A popular kind of mining these days is strip mining. When coal is to be found beneath a mountain, the easiest way to get the coal is to remove the mountain, and grab the coal. Unfortunately, this is also the worst for the environment, since both the mountain and where the rock is put generally gets completely destroyed. So federal law, and numerous state laws, require mining companies to repair and reclaim the land after the mining is done. After all, few people wish to live by a massive hole in the ground that will collapse the instant a heavy rain occurs. Mining companies have techniques to fill in the holes, plant grass, and leave the site looking similar to how it looked before, albeit now somewhat flatter.
I want to take my own stab at it. I think we need to fill the lowest level with rock, then we can have a small landfill layer (that we can fill with garbage or whatever), covered by a thick slab of cement. On the cement we have a thick layer of (finished) compost that reaches the surface. In the compost, we plant many many trees. After a few years of care, the trees grow into a mighty forest, which will stabilize the local environment. Areas in which the trees do not survive should be tested for things that may have killed them off, and to find a treatment plan. Can grass be grown instead in those areas? Or, are there chemical problems requiring treatment?
I think that geological research can establish a procedure cheap enough for the mining company, safe and stable enough for the land quality and environment, and accurate enough to be done over and over and over.
5 comments:
You are incredibly optimistic! I grew up near an open cast mine and the hole was gigantic. In 2009 I went past a gigantic mine near Tynda (Siberia) the hole was so big those massive massive dump trucks looked like ants in the distance. How on earth you could ever repair and or conceal this hole is beyond me... well you know what I mean, technically it is possible but the $$$$ involved would make the US debt look like pocket change.

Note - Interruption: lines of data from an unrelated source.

Experimental results

## U (β, chemical diffusion, for Xe, 973 to 1023 K)
Measured results
activation energy of diffusion: 23 kcal/mol

## Nb0.1U0.9 (polycrystal, for U, 1223 to 1323 K)
Measured results
activation energy of diffusion: 35.2 kcal/mol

Experimental results

## Fe0.924Mn0.076 (polycrystal, bcc, Fe with 0 Mn nearest neighbours, for Fe, 298 K)
Experimental results
hyperfine field: 33.5 T

## EuFe2As2 (saturation value, for Fe)
Experimental results
hyperfine field: 8.5 T

## Ho (for Ho, 4.2 K)
Experimental results
hyperfine field: 737.1 T

## Fe3O4 (magnetite, tetrahedral A site, corrosion deposit, for Fe, 298 K)
Experimental results
hyperfine field: 49.14 T

## SrFe12O19 (powder, M-type hexagonal ferrite, 12k octahedral site, for Fe, 298 K)
Experimental results
hyperfine field: 40.96 T

## Ho3Fe5O12 (garnet, octahedral a site, for Fe, 77 K)
Experimental results
hyperfine field: 55.3 T

## FeOOH (β, one of three Fe components, for Fe, 77 K)
Experimental results
hyperfine field: 47.3 T

## Fe2O3 (R-3c, powder, hematite, hematite component in NaOH-treated coal coke, sample G01, for Fe, 298 K)
Experimental results
hyperfine field: 51.57 T

## CuFeO2 (second of four ferric sublattices, broadened lines, for Fe, 12 K)
Experimental results
hyperfine field: 46.3 T

## Ni0.4Zn0.6Fe2O4 (Fd-3m, spinel, A site, for Fe)
Experimental results
hyperfine field: 28.5 T

## Y2Fe14B (4c site, for Fe, 4.2 K)
Experimental results
hyperfine field: 32.4 T

## (NH4)2FeF5 (β, majority Fe site, 80% area, for Fe, 4.2 K)
Experimental results
hyperfine field: 39.6 T

## BaFe11MnO19 (hexaferrite, 4f2 site, for Fe, 80 K)
Experimental results
hyperfine field: 53.6 T

## Fe3(PO4)O3 (Fe(III)b site, 66.7% area, for Fe, 60 K)
Experimental results
hyperfine field: 43 T

## Fe2O3 (α (hematite), minor phase in olivine heated 1 h at 1200 °C, for Fe, 298 K)
Experimental results
hyperfine field: 51.9 T

## Gd2Fe14C (4g site, for C, 4.2 K)
Experimental results
hyperfine field: 2.38 T

## FeCl3 (for Fe)
Experimental results
hyperfine field: 49.5 T

## BiFeO3 (rhombohedrally distorted perovskite, bulk, sextet 2 of two-sextet fit, for Fe, 298 K)
Experimental results
hyperfine field: 49.4 T

## Fe3(PO4)O3 (Fe(III)a site, 33.3% area, for Fe, 4.2 K)
Experimental results
hyperfine field: 44.89 T

## Fe2.15Mg0.78O4 (powder, maghemite, octahedral B site, for Fe, 20 K)
Experimental results
hyperfine field: 52.8 T

## Fe2O3 (hematite, corrosion deposit, for Fe, 298 K)
Experimental results
hyperfine field: 51.29 T

## Fe3O4 (Fe2+ site, for Fe)
Experimental results
hyperfine field: 45 T

## Gd2Fe14B (4e site, for Fe, 85 K)
Experimental results
hyperfine field: 31.2 T

## Fe2O3 (R-3c, powder, α (corundum-related), Mg-doped (2.32% Mg), for Fe, 298 K)
Experimental results
hyperfine field: 51 T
GeSnS3
Band gap: 2.23 eV

ZnCu1.6Ag0.4SnSe4
Band gap: 0.95 eV

SnSe0.67S0.3I0.03
Band gap: 0.97 eV

SnZr0.58Ti0.42Se3
Band gap: 0.78 eV

USnAu
Band gap: 0 eV

SnS0.34Se1.66
Band gap: 1.41 eV

V3Sn
Band gap: 0 eV

CsInSn2S6
Band gap: 2.47 eV

KSnSb
Band gap: 0.54 eV

magnesium tin nitride
Band gap: 2.3 eV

When MgF2 (at 10000 nm, tetragonal, in the basal plane) is measured, the refractive index is 1.21.
Researchers measured GeO2 (film, plasma-deposited) and found that its refractive index is 1.582.
Researchers measured CaMg(CO3)2 (at 671 nm, dolomite, natural crystal, in the basal plane) and found that its refractive index is 1.6872.
Researchers measured Si (Fd-3m, at 1660 nm, diamond) and found that its refractive index is 3.47.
Measured properties

compound & method & longitudinal speed of sound [km/s] \\
\hline
TiO2 (P42/mnm, rutile, along [110]) & experiment & 9.899 \\
SiO2 (β-quartz, Hill average from single-crystal constants, 1000 K) & experiment & 6.964 \\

When Fe (Im-3m, bcc) is measured, the shear modulus is 81.6 GPa.

Researchers measured SiO2 (quartz, isotropic polycrystalline average) and found that its shear modulus is 44.3 GPa.

Researchers measured Zn (single-crystal value for the glide system, not polycrystal average) and found that its shear modulus is 40.01 GPa.

Researchers measured Nd and found that its shear modulus is 16.5 GPa.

{"formula": "FeSi (P213, cubic FeSi-type)", "source": "measured", "unit cell": "a = 4.485 Å"}
{"formula": "BaPtSi3 (I4mm, BaNiSn3 type)", "source": "measured", "unit cell": "a = 4.401 Å, c = 10.013 Å"}
{"formula": "Mn3C (orthorhombic, Fe3C type)", "source": "measured", "unit cell": "a = 4.53 Å, b = 5.08 Å, c = 6.772 Å"}
{"formula": "CaTe (cubic)", "source": "measured", "unit cell": "a = 6.358 Å"}
{"formula": "MgO (powder, 294 K)", "source": "measured", "unit cell": "a = 4.211 Å"}
{"formula": "TiO2 (I41/amd, film, anatase, sol-gel, annealed at 773 K)", "source": "measured", "unit cell": "a = 3.78 Å, c = 9.511 Å"}
{"formula": "Ni4Na4(P4O12)3 (I-43d)", "source": "measured", "unit cell": "a = 14.446 Å"}
{"formula": "Pb (Fm-3m, fcc, 298 K)", "source": "measured", "unit cell": "a = 4.95 Å"}
{"formula": "Ba5Sb4 (Gd5Si4 type)", "source": "measured", "unit cell": "a = 9.012 Å, b = 17.823 Å, c = 9.041 Å"}
{"formula": "LiNi0.5Mn1.5O4 (disordered spinel, fully lithiated, cation-disordered)", "source": "measured", "unit cell": "a = 8.17 Å"}
{"formula": "LiErS2 (R-3m, α-NaFeO2 type)", "source": "measured", "unit cell": "a = 3.875 Å, c = 18.63 Å"}
{"formula": "LaPbBiOS3 (polycrystal, tetragonal)", "source": "measured", "unit cell": "a = 4.097 Å, c = 19.793 Å"}
{"formula": "Sr3PbO (Pm-3m, antiperovskite)", "source": "measured", "unit cell": "a = 5.15 Å"}
{"formula": "La6Al3.33Se14 (hexagonal Ce6Al3.33S14 type)", "source": "measured", "unit cell": "a = 10.43 Å, c = 6.21 Å"}
{"formula": "MgPr (CsCl type)", "source": "measured", "unit cell": "a = 3.888 Å"}
{"formula": "Na2Pb2La2W2Ti4V4O30 (powder, orthorhombic, 298 K)", "source": "measured", "unit cell": "a = 19.509 Å, b = 19.098 Å, c = 3.761 Å"}
{"formula": "CoCrO4 (orthorhombic)", "source": "measured", "unit cell": "a = 5.516 Å, b = 8.298 Å, c = 6.219 Å"}
{"formula": "Li5.47Cs2(OH)1.47(H2O)7.8Al6Si6O24 (P63, cancrinite type)", "source": "measured", "unit cell": "a = 12.416 Å, c = 4.97 Å"}
{"formula": "Mn2GeTe4 (orthorhombic)", "source": "measured", "unit cell": "c = 6.592 Å"}
{"formula": "GeS (orthorhombic B16)", "source": "measured", "unit cell": "a = 10.47 Å, b = 4.297 Å, c = 3.641 Å"}
{"formula": "LaRuSn3 (Pm-3n, polycrystal, Pr3Rh4Sn13 type)", "source": "measured", "unit cell": "a = 9.77 Å"}
{"formula": "LiBa2EuO4 (LiEu3O4 type)", "source": "measured", "unit cell": "a = 11.883 Å, b = 12.13 Å, c = 3.601 Å"}
{"formula": "SmCrB4 (298 K)", "source": "measured", "unit cell": "a = 5.993 Å, b = 11.61 Å, c = 3.511 Å"}
{"formula": "AlB2 (hexagonal)", "source": "measured", "unit cell": "c = 3.253 Å"}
Sb2PbO6 has a 3.54 eV energy gap. BeO is an insulator whose energy gap is 10.6 eV. NbO2 exhibits an energy gap of around 0.88 eV. Ca2Ge7O16 (Eg = 5.5 eV) is an insulator. What is the energy gap of Ti0.997V0.003O2? It is 3.16 eV. The energy gap in LaCuOTe amounts to about 2.31 eV. Eg(KAl0.33Te1.67O6) = 2.05 eV. The conduction band of Ba2In2Si3O10S lies approximately 4.64 eV above its valence band. The energy gap in Bi4O7 amounts to 1.82 eV. For K4Ce2Ta10O30, the energy gap is about 2.3 eV.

{"formula": "Fe2O3 (R-3c, film, hematite, 1s, for O)", "source": "experimental", "core-level binding energy [eV]": 529.3}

Values from experiment

As measured, CdS (constant stress, at 10 kHz, along c, 77 K) is found to have a static permittivity of 9.48. As measured, Sr3Ti2O7 (ceramic, at 2.5 GHz) is found to have a static permittivity of 57.9. SiC (RF substrate value) was studied experimentally, and its static permittivity equals 10.8. SnO2 (tetragonal, in the basal plane) was studied experimentally, and its static permittivity equals 14. As measured, Ba4Sm9.333Ti17.1Sn0.9O54 (ceramic, microwave frequency) is found to have a static permittivity of 76. As measured, Hf6Si29O65 (film, approximate, 5 nm film on n+-Si, annealed 450 C in forming gas) is found to have a static permittivity of 11. As measured, TlBr is found to have a static permittivity of 29.9. As measured, SiO2 (amorphous, film, LPCVD from SiH4 + O2 at 450 C, contains H) is found to have a static permittivity of 4.3. Sr0.5Ba0.5Nb2O6 (at 1 MHz, 300 K) was studied experimentally, and its static permittivity equals 380. InP (77 K) was studied experimentally, and its static permittivity equals 11.93. SiC (hexagonal) was studied experimentally, and its static permittivity equals 10.3. LiNbO3 (clamped, from infrared data, along c, 298 K) was studied experimentally, and its static permittivity equals 25.5. InP (cubic -43m, constant stress (free)) was studied experimentally, and its static permittivity equals 12.35. LiTaO3 (trigonal, unclamped, along c) was studied experimentally, and its static permittivity equals 45. As measured, BeO (ceramic, 99.5% beryllia, microwave radome material) is found to have a static permittivity of 6.6. Co(NH4)2(SO4)2(H2O)6 (along c) was studied experimentally, and its static permittivity equals 5.58.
La2Mn2Se2O3 is a semiconductor with a gap of approximately 1.38 eV.

La3Ir3O11 possesses a gap of 0.06 eV.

Values from experiment

formula, source, Curie-Weiss temperature [K]
"HoAu (Pm-3m, CsCl type)", experimental, 0
WCl5, experimental, 20
Cs3CoCl5 (Curie-Weiss fit 80-300 K; another study found Curie law), experimental, -8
formula	heat capacity (experimental) [J/(mol K)]
Al(OH)3 (hydrargillite)	93.08
SrSO4 (celestite)	100
Ag (Fm-3m, fcc, 293 K)	25.3
MnTiO3 (298 K)	99.8
AgMg (mean over 17-100 C, 290 to 373 K)	48.8
Li (β, 298 K)	24.85
HgCl2 (286 to 371 K)	78.3
BN (P63/mmc, hexagonal)	20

composition	thermal conductivity (experimental) [W/(m K)]
Nb	48.1
BN (hexagonal, 293 K)	25.12
Y2.97Nd0.03Al5O12 (ceramic, 1.0 at% Nd:YAG, 873 K)	3.38
Al72.7Pd23.2Mn4.1 (ξ', 298 K)	7.3
U (polycrystal, 573 K)	31
Fe (polycrystal, vacuum-melted electrolytic iron, mean grain count 170, 273 K)	90
Si3N4 (ceramic, hot-pressed, with sintering aids)	30
NH4H2PO4 (along c, 339 K)	0.71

| Material | Band gap (eV) |
|---|---|
| Mo3Os | 0 |
| Mo4Ru2Se8 | 1.3 |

Table 2. Band gap of some solids
Material	Eg (eV)
Cu6Ge6O18	3.47
BaNbO(IO3)5	3.64
BaZr0.9999Bi0.0001O3	4.9
BaSnO3	3.1
BaB2O4	6.2
La2CrO6	2.39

Say how would an engineering solution fix this?
http://www.popgive.com/2008/03/darvaza-burning-gates.html
A hole in the ground has been burning since the 1970s, some smart so and so found a 'pocket of gas' and decided to burn the gas off 40 years later its still on fire.
There's a place in America that has a massive underground fire that will continue to burn for another 50 - 100 years, because someone was a moron. An entire town was evacuated. Incident #1 in this incident described by Cracked.
The average American strip mine requires, to refill the ruined land left over afterwards, a metric insane number of trucks. Imagine Hong Kong, with all its buildings removed, and covered in trucks, all filled to capacity with fresh soil and rocks. About that many. The only reason that it doesn't bankrupt the mining company is that they can do it over the course of five or ten years (and can refill the same truck a gajillion times.)
It's what I love about engineering: persistent megalomania.
Now as for the burning natural gas hole in Turkmenistan, the article says that the whole was deliberately set on fire to prevent the gas leak from poisoning the entire country to death. I suppose alternatively, you could have built a massive sealed dome over it and extracted the gas, but that's expensive.
Also, I'm not a professional engineer of any kind. I think I mentioned that in the first post, if it's even accessible anymore. The describing of insane projects is a hobby.
My major in college was computer science. I'm a programmer and system administrator.
Oh I know you're not a engineer by trade I'm just curious as to how you would stop a massive burning hole in the desert in the middle of nowhere and stop the leak. A dome seems far too conventional though! A nuke might seal it up nicely though.
The fire was their answer to "massive gas-leaking hole." The dome is a slightly crazier solution, because it allows you to actually keep the very useful gas. (Although it costs so much more that it's not worth it, hence the fire.)
Nuclear weapons would only leave the site radioactive for the next seven days. Not a good idea.